EXERCISE GOAL - The expected response is a copy of every line in the entries below that includes the word "lattice".
:: RECORDS FOR THIS EXERCISE
Simulation summary

[transition-state theory on ωB97M(2)//PBE0-D3(BJ)] the gas-phase reaction BMe2(NMe2) → BHMe2 + MeN=CH2 (remark: not checked against measurements): log10 of the high-pressure rate constant in s⁻¹ (200 °C) = -14.7, log10 of the high-pressure rate constant in s⁻¹ (300 °C) = -9.8, log10 of the high-pressure rate constant in s⁻¹ (400 °C) = -6.4
[LAK on r²SCAN geometries] amorphous In-Ga oxide (In:Ga = 3:1), O atom (bonded to 3 In; to 4 In without the defect; 3.52 Å from the defect) at interstitial H (charge -1; as H on metal; nearest metals In at 1.9 Å, In at 2.0 Å, Ga at 3.0 Å, In at 3.1 Å and In at 3.4 Å) (remark: such values missed their lab check; a learned potential made the glass; usually not the lowest form at this charge; includes a lasting rearrangement of the glass): quadrupole coupling C_Q of ¹⁷O = -3.26 MHz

First-principles data

We ran PBEsol on germanium-site scandium in ZrGeO4 in I4_1/a, no. 88 (1 out of 8) and found that its total spin magnetic moment of the cell is 0.998 Bohr magnetons and its maximum spin magnetic moment on a single atom is 0.089 Bohr magnetons.
We ran vdW-DF-C09 on tellurium-site bromine in ordered MoSe1.5Te0.5 in P-6m2, no. 187 (1 out of 6) (remark: doubtful) and found that its total spin magnetic moment of the cell is 0.213 Bohr magnetons and its maximum spin magnetic moment on a single atom is 0.039 Bohr magnetons.
When a (100)-oriented surface of zirconium niobium silicide (Zr2NbSi2) in P4/mbm, no. 127 (10.3 Å thick film) is calculated with PBEsol, the density of electronic states g(E) within roughly 0.2 eV on either side of the Fermi level is 0.856 states/eV per atom.
When lead-site aluminum (site 1 of 2) in lead cadmium selenide (PbCdSe2) in C2/m, no. 12 (1 out of 12) is calculated with r2SCAN (remark: doubtful), the ΔE_sub is 0.51 eV.
When a neutral Ir-on-Ru antisite (site 4 of 5) in RuIr in Cm (30-atom cell) is calculated with PBEsol, the density of electronic states g(E) within roughly 0.4 eV on either side of the Fermi level is 0.939 states/eV per atom.
When strontium gallium niobium oxide (Sr2GaNbO6) in I4/m, no. 87 is calculated with N12 (remark: doubtful: it includes the strain energy of another functional's geometry), the formation energy per atom is -2.68 eV atom⁻¹.
When aluminum-site vanadium in magnesium aluminum oxide (MgAl2O4) in Cmcm, no. 63 (1 out of 12) is calculated with Hartree-Fock, the total spin magnetic moment of the cell is 2 Bohr magnetons and the maximum spin magnetic moment on a single atom is 1.707 Bohr magnetons.
We ran HSE06 on a neutral zinc vacancy (site 1 of 3) in magnesium cadmium zinc oxide (Mg3CdZn3O7) in Cm, no. 8 (28-atom supercell) and found that its theoretical maximum gap around the Fermi energy is 1.247 eV, its theoretical electronic gap between occupied and empty levels is 0.680 eV, its total spin magnetic moment of the cell is 2 Bohr magnetons and its maximum spin magnetic moment on a single atom is 0.537 Bohr magnetons.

Calculated properties

Calculations on an ordered monolayer of the sulfonic acid C12H26O3S (R-SO3H → RSO3* + ½ H2, R = dodecyl) on clean copper (111) surface (1-molecule cell, 3.64 molecules/nm²) with rev-vdW-DF2 (remark: this kind of calculation missed its lab check; such changes were mostly too negative) yield a change in work function after coating (Δφ) of -0.35 eV.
Simulation summary

| formula | method | shortest distance across the interface [Å] | interface dipole Δ [eV] |
|---|---|---|---|
| I4/mmm Gd$_2$BiO$_2$(001)/Pnma Sb$_2$Se$_3$(100) interface | r2SCAN+rVV10 | 2.83 | -1.38 |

DFT results

* VO [Pbcm]: r2SCAN+U total magnetic moment per atom 0.00 μB per atom
* MoFeO4 [Pnc2]: r2SCAN+U maximum magnetic moment on an individual atom 3.96 Bohr magnetons, magnetisation μ0M 0.00 T, lowest energy among non-FM spin configurations, referenced to FM -73 meV per magnetic atom
* Ir4Fe3B [P6_3/mmc]: r²SCAN V/N 12.7 Å^3/atom
* Sc6MgK8GeS16 [P2/m]: HSE V/N 22.8 Å^3/atom
* Mn2V2C3 [R-3m]: GGA-PBEsol calculated energy band gap 0.00 eV
* Ga3Cu5Cr2 [P4/mmm]: r²SCAN V/N 13.1 Å^3/atom
* MoZr3N5 [P2_1/m]: HSE calculated minimum direct band gap 0.79 eV, density ρ 6.98 g/cc
* SrTaCu2As3 [P-4m2]: r²SCAN V/N 20.4 Å^3/atom
* Co2Pr2O7 [Fd-3m]: r2SCAN+U density ρ 6.44 g/cc, signed distance to the hull of all other phases (positive above) 176 meV/atom
* BeMg3O4 [Cmc2_1]: HSE calculated energy band gap 6.02 eV
* SnCo8Fe7 [I4/mmm]: r²SCAN maximum magnetic moment on an individual atom 3.14 Bohr magnetons, magnetisation μ0M 2.15 T, abs((N_↑ − N_↓)/(N_↑ + N_↓)) at EF 12 %, lowest energy among non-FM spin configurations, referenced to FM 83 meV per magnetic atom
* BaSbTe3 [P2_1/c]: r²SCAN B0 23 GPa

formula  space group  system  method  remark  result
MgCu  P4/mmm  on the lattice of MgNi  GGA-PBEsol  -  DOS within ~0.2 eV of EF 0.277 states/eV per atom; mean magnitude of the group velocity on the Fermi surface 11.68 10⁵ m/s
ScBi3As4O16  P2  -  r²SCAN  -  directional harmonic mean hole mass ⟨1/mh*⟩⁻¹ 0.884 m_e; highest Gamma-point phonon wavenumber of the calculated cell 832.7 cm^-1; alloy formation enthalpy from the Pbcn parent compounds BiAsO4 and ScAsO4 14.84 meV/atom
Ga3Al2PAs4  R3m  -2.4% uniaxial strain along [11-20]  PBEsol0  -  atomic volume 21.6 A^3/atom
Y2Cu2Sn  P2/m  -  GAM  doubtful: it relaxed to a cell whose proportions differ from the given one's by over 8%  DOS within ~0.4 eV of EF 0.738 states/eV per atom
WSCl4  P-1  at 1 GPa  rVV10  without LO-TO splitting  ω_max(Γ) 541 cm^-1
CuPt-ordered Ga2PAs  -  +1% biaxial strain in the (0001) plane, other dimensions held  r²SCAN  -  average distance from each atom to its closest neighbor 2.397 Å; minimum first-shell coordination distance d_min of As 2.441 Å; largest As–ligand distance in the first coordination shell 2.459 Å
KNa2Sb  Fm-3m  -  DFT-LDA  -  atomic volume 26.5 A^3/atom
SrBiAsO6  P312  -  r²SCAN+D3(BJ)  -  static dielectric constant ε0 10.9
In2Al3N4As  R3m  -  r²SCAN  -  mass per unit volume 5.079 g/cm³; average distance from each atom to its closest neighbor 2.024 Å; unit-cell edge length a 3.160 Å; length of lattice vector c 50.07 Å; ⟨dNN⟩ (N site, 4-fold coordination) 1.977 Å
CdPb4S2Se3  Imm2  -  r²SCAN  -  CBM effective mass 0.70 m_e
In4GaP3Sb2  R3m  +1.6% biaxial strain in the (11-20) plane  HSE  -  energy relative to the unstrained structure 4.695 meV/atom; half-trace of the in-plane stress tensor (compression negative) 1.778 GPa
PbGeSi2O8  Immm  -  PET-OMAD-S (machine-learned potential)  -  atomic volume 9.7 A^3/atom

Calculated properties

Within r2SCANh, ordered Cd0.2Hg0.4Zn0.4Te (Imm2, #44) (+2.25% uniaxial strain along [100]) is found to have a calculated smallest direct gap of 1.015 eV.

Compound & Symmetry & System & Method & Remark & Result & experimental value \\
\hline
BiSb & R3m & (11-20) surface, 4.4 Å film & LAK & - & EA 4.24 eV & - \\
WMo3S8 & Cm & sheet, 1 layer & PBE+D3(BJ) & - & formation energy from the elements -0.91 eV atom⁻¹ & - \\
SnO2 & #152 & - & PET-MAD-S 1.6 (machine-learned potential) & - & atomic volume 16.7 Å3/atom & SnO2 (P42/mnm): volume 11.91 Å³/atom (diffraction) \\
Mg3Sn(111) surface & #221 & slab thickness = 12.8 Å & WC & doubtful: it includes the strain energy of another functional's geometry & surface energy γ 0.59 J m-2 & - \\
Li2TaNbO6 & #148 & - & SevenNet-0 (machine-learned potential) & without LO-TO splitting & maximum zone-center phonon frequency (no LO-TO splitting) 859 cm^-1 & - \\
Cs2MgAsI & #9 & - & HSE03 & - & calculated electronic band gap 1.79 eV & - \\
Hf2GeSiO8 & #119 & - & GGA-PBE & - & lattice parameter a 6.674 Å; lattice parameter c 6.150 Å; density ρ 7.100 g/cm³; average nearest-neighbor distance 1.772 Å; mean interatomic distance between germanium and its 4 nearest neighbouring atoms 1.753 Å & - \\
Li2Zn & R3m & (11-20) surface, 8.5 Å film & PBE+D4 & - & work function φ 2.63 eV & - \\
CsRbAg2F6 & #97 & - & AM05 & - & mean density of states in a window of roughly ±0.4 eV centred on E_F 0.257 states/eV per atom & - \\
Ta2AgAl5 & #123 & - & GGA-PBE & - & mean density of states in a window of roughly ±0.4 eV centred on E_F 0.534 states/eV per atom & - \\
Cd3Zn5S8 & #156 & Mg substituting for Zn (site 1 of 5), site fraction 1/15 & HSE06@PBE & - & calculated widest gap in the density of states around E_F 2.394 eV; calculated energy gap between occupied and unoccupied states 2.394 eV & - \\
Mg5CdSe4S2 & Cm & - & r²SCAN & - & conduction-band effective mass 0.23 m₀ & - \\
SnGeSe4 & #10 & - & optB88-vdW & doubtful & mean density of states in a window of roughly ±0.2 eV centred on E_F 0.159 states/eV per atom & - \\
CdI2-type MgI2 & - & nanosheet, 2 layers thick & PBE+D3(BJ) & - & cleavage energy 0.22 J m-2 & - \\
zinc blende MgO(110) surface & - & slab thickness = 21.2 Å & MACE-MPA-0 (machine-learned potential) & - & surface energy γ 1.37 J m-2 & MgO (Fm-3m): mean surface energy 1 J/m² (298 K) \\
HfSnS4 & C2/m & sheet, 1 layer & GGA-PBEsol & - & ionization potential 6.54 eV & - \\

* Ni7GaAs2 (I4/mmm), (001) surface: PET-MAD MLIP molecular adsorption energy of H2 (MLIP-relaxed structures) -0.62 eV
::::
EXERCISE ANSWER -
MgCu  P4/mmm  on the lattice of MgNi  GGA-PBEsol  -  DOS within ~0.2 eV of EF 0.277 states/eV per atom; mean magnitude of the group velocity on the Fermi surface 11.68 10⁵ m/s
In2Al3N4As  R3m  -  r²SCAN  -  mass per unit volume 5.079 g/cm³; average distance from each atom to its closest neighbor 2.024 Å; unit-cell edge length a 3.160 Å; length of lattice vector c 50.07 Å; ⟨dNN⟩ (N site, 4-fold coordination) 1.977 Å
Hf2GeSiO8 & #119 & - & GGA-PBE & - & lattice parameter a 6.674 Å; lattice parameter c 6.150 Å; density ρ 7.100 g/cm³; average nearest-neighbor distance 1.772 Å; mean interatomic distance between germanium and its 4 nearest neighbouring atoms 1.753 Å & - \\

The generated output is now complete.